An XML sitemap is a big list of all of the pages on your website that you want search engines to find and show in their search results. It’s only designed for search engines (not real people like you and me) so that they can easily crawl all of your pages.
What does validating a sitemap mean?
Due to XML sitemaps being automatically generated and only really designed for search engines, there is a set of protocols that each one needs to adhere to. This means that when search engines come along and take a look at it, they can process it easily and correctly.
Sometimes, weird little errors can creep into sitemaps which stop a sitemap from being valid. If this happens, then search engines may struggle to process your sitemap correctly and lead to them ignoring it. Being ignored is a little rude, but we don’t blame them. The search engines only want to spend their time on good stuff and an invalid sitemap isn’t good.

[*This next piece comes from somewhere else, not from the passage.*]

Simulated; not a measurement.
{"material": "amorphous Si₈₃Al₁₇ oxide", "family": "silicate, aluminate and oxynitride glasses", "design": {"Al": 17, "Mg": 0, "Sr": 0, "La": 0, "Y": 0, "Sc": 0, "Ta": 0, "Ti": 0, "nitrogen": 0}, "nominal_atomic_percent": {"Si": 28.47, "Al": 5.83, "O": 65.69}, "method": "One small cell of this glass, which a learned potential quenched from the melt. r²SCAN in the DFT code relaxed the atoms without spin, in a cell whose volume the potential had set, and HSE06 was run on the result. A gap lies between a cell's highest filled and lowest empty levels at Γ, so tail and defect states count. The formation energy is from the elements' crystals and O₂ and N₂ molecules, with no correction. The quench is many orders of magnitude faster than any real melt's, and the glass has no hydrogen or pores, so a deposited film may be denser or lighter. This composition may crystallise or unmix when it is really melted.", "check_against_measurements": "None of these values has been checked against measurements.", "atoms_in_the_cell": {"Al": 4, "O": 52, "Si": 23}, "shows_crystalline_order": false, "formation_energy_ev_per_atom": -2.934, "r2scan_gap_ev": 4.447, "hse06_gap_ev": 5.532, "relaxation": {"converged": true, "steps": 6, "energy_change_ev": -0.103, "largest_force_left_ev_per_angstrom": 0.029}, "structure_from_the_learned_potential": {"cubic_cell_side_angstrom": 10.549, "positions_angstrom": {"Al": [[6.955, 2.056, 5.412], [4.638, 8.208, 8.763], [4.808, 7.791, 1.934], [10.078, 2.273, 4.586]], "O": [[5.994, 6.239, 5.931], [5.414, 5.079, 9.563], [3.531, 9.749, 9.072], [2.433, 7.826, 4.977], [6.923, 2.905, 9.567], [6.362, 7.105, 1.911], [1.658, 8.231, 10.065], [2.459, 10.25, 3.85], [0.697, 7.29, 3.111], [5.024, 3.228, 0.848], [1.296, 2.681, 7.835], [6.722, 5.189, 3.601], [10.325, 6.227, 6.753], [4.386, 8.195, 0.168], [0.746, 4.364, 9.761], [10.39, 0.217, 7.918], [2.079, 5.312, 4.175], [3.599, 1.566, 7.557], [8.406, 2.388, 4.524], [2.965, 5.44, 10.45], [1.866, 9.96, 6.46], [2.752, 9.862, 1.28], [7.161, 4.747, 0.979], [5.818, 8.421, 7.592], [3.76, 6.805, 8.411], [9.531, 3.946, 7.885], [3.842, 1.411, 2.267], [0.936, 2.82, 3.635], [10.265, 9.993, 10.366], [3.39, 1.525, 10.187], [7.182, 1.691, 7.119], [8.233, 4.963, 5.776], [6.008, 3.541, 5.489], [3.381, 7.11, 2.635], [5.612, 0.684, 9.035], [6.561, 8.623, 5.012], [2.669, 3.275, 5.699], [10.016, 7.558, 0.749], [4.846, 9.499, 2.95], [0.74, 5.348, 1.523], [0.104, 3.953, 5.54], [8.11, 0.537, 9.305], [4.272, 9.641, 5.55], [10.122, 8.835, 6.191], [9.965, 7.938, 8.7], [8.866, 6.105, 2.482], [3.431, 4.175, 8.097], [10.496, 0.8, 5.344], [6.134, 0.72, 4.593], [2.349, 3.306, 1.183], [8.065, 7.497, 6.926], [10.149, 2.059, 9.723]], "Si": [[6.573, 7.694, 6.386], [6.973, 1.523, 8.676], [3.449, 10.456, 2.617], [7.276, 5.807, 2.23], [0.034, 8.427, 10.091], [2.717, 9.394, 5.233], [0.266, 10.281, 6.456], [9.709, 0.554, 9.325], [4.034, 0.816, 8.899], [10.326, 6.565, 1.98], [3.875, 5.374, 9.094], [2.958, 9.021, 10.5], [2.176, 6.864, 3.688], [5.557, 9.811, 4.584], [2.781, 2.954, 7.274], [1.565, 3.877, 4.657], [0.143, 3.254, 8.794], [9.625, 4.796, 6.51], [6.165, 3.987, 10.508], [6.7, 4.939, 5.198], [3.66, 2.402, 0.991], [9.632, 7.65, 7.146], [1.699, 4.615, 0.477]]}}, "structure_relaxed_by_dft": {"cubic_cell_side_angstrom": 10.549, "positions_angstrom": {"Al": [[6.964, 2.055, 5.378], [4.665, 8.174, 8.771], [4.796, 7.757, 1.957], [10.056, 2.269, 4.55]], "O": [[5.991, 6.218, 5.97], [5.424, 5.14, 9.599], [3.568, 9.74, 9.071], [2.382, 7.848, 4.959], [6.914, 2.945, 9.508], [6.347, 7.072, 1.898], [1.662, 8.276, 10.087], [2.487, 10.281, 3.859], [0.668, 7.309, 3.087], [5.012, 3.22, 0.782], [1.288, 2.697, 7.828], [6.731, 5.196, 3.628], [10.334, 6.221, 6.76], [4.383, 8.174, 0.167], [0.75, 4.375, 9.762], [10.368, 0.217, 7.912], [2.041, 5.329, 4.179], [3.593, 1.571, 7.544], [8.388, 2.41, 4.461], [2.965, 5.453, 10.464], [1.858, 9.989, 6.449], [2.788, 9.856, 1.3], [7.158, 4.712, 1.0], [5.851, 8.421, 7.618], [3.759, 6.792, 8.388], [9.524, 3.935, 7.902], [3.873, 1.417, 2.258], [0.955, 2.814, 3.657], [10.234, 9.997, 10.372], [3.374, 1.495, 10.183], [7.229, 1.682, 7.09], [8.22, 4.951, 5.812], [5.996, 3.529, 5.496], [3.35, 7.097, 2.632], [5.621, 0.717, 9.0], [6.562, 8.594, 5.026], [2.672, 3.331, 5.72], [10.008, 7.539, 0.713], [4.847, 9.473, 2.972], [0.753, 5.349, 1.539], [0.082, 3.94, 5.551], [8.101, 0.565, 9.312], [4.272, 9.594, 5.574], [10.137, 8.835, 6.166], [10.005, 7.958, 8.677], [8.861, 6.094, 2.458], [3.454, 4.14, 8.164], [10.471, 0.811, 5.339], [6.115, 0.7, 4.598], [2.345, 3.293, 1.162], [8.082, 7.489, 6.938], [10.169, 2.054, 9.739]], "Si": [[6.586, 7.667, 6.395], [6.993, 1.55, 8.641], [3.484, 10.465, 2.631], [7.27, 5.782, 2.239], [0.032, 8.443, 10.085], [2.711, 9.403, 5.232], [0.248, 10.294, 6.437], [9.7, 0.564, 9.325], [4.048, 0.825, 8.885], [10.315, 6.565, 1.96], [3.883, 5.377, 9.114], [2.979, 9.033, 10.511], [2.134, 6.875, 3.682], [5.565, 9.79, 4.612], [2.779, 2.969, 7.284], [1.541, 3.888, 4.688], [0.137, 3.258, 8.805], [9.617, 4.789, 6.523], [6.171, 3.996, 10.489], [6.694, 4.923, 5.226], [3.661, 2.391, 0.972], [9.654, 7.647, 7.128], [1.703, 4.616, 0.482]]}}, "run_times": ["a learned potential's quench at 7 K/ps in LAMMPS, 4 melts to a run, 4 runs (400 to 402 atoms): 3,629 to 4,315 s each on 4 vCPUs (AMD EPYC).", "a learned potential's quench of 6 small cells in LAMMPS (79 atoms): 252 s on 4 vCPUs (AMD EPYC).", "r²SCAN relaxation, 6 runs (79 to 81 atoms): 21 to 43 s each on 16 vCPUs (AMD EPYC, Intel Xeon).", "r²SCAN single point, 6 runs (79 to 81 atoms): 6 to 11 s each on 16 vCPUs (AMD EPYC, Intel Xeon).", "HSE06 single point, 6 runs (79 to 81 atoms): 14 to 33 s each on 16 vCPUs (AMD EPYC, Intel Xeon)."]}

Why is validating a sitemap important?
Search engines need to crawl the pages on your website which can then lead to them indexing them. Without this happening, pages can’t rank in organic search results.
Having a sitemap in place can help them with this process. Now, a sitemap on it’s own won’t fix crawling issues that you have on your website such as bad navigation or poor internal linking. But it can help just to nudge search engines in the right direction.
Not to mention that you can get additional, useful reports from places like Google Search Console by having a sitemap live and crawlable.
That’s a long way of saying that validating a sitemap is important because if it’s not valid, then it may be ignored altogether.
Is an invalid sitemap a big deal?
Honestly, there are worse problems to have as an SEO. But having a valid sitemap in place is one of the most basic things that you can do to help with correct crawling and indexing of your pages. So you might as well get it right because the effort is very, very low.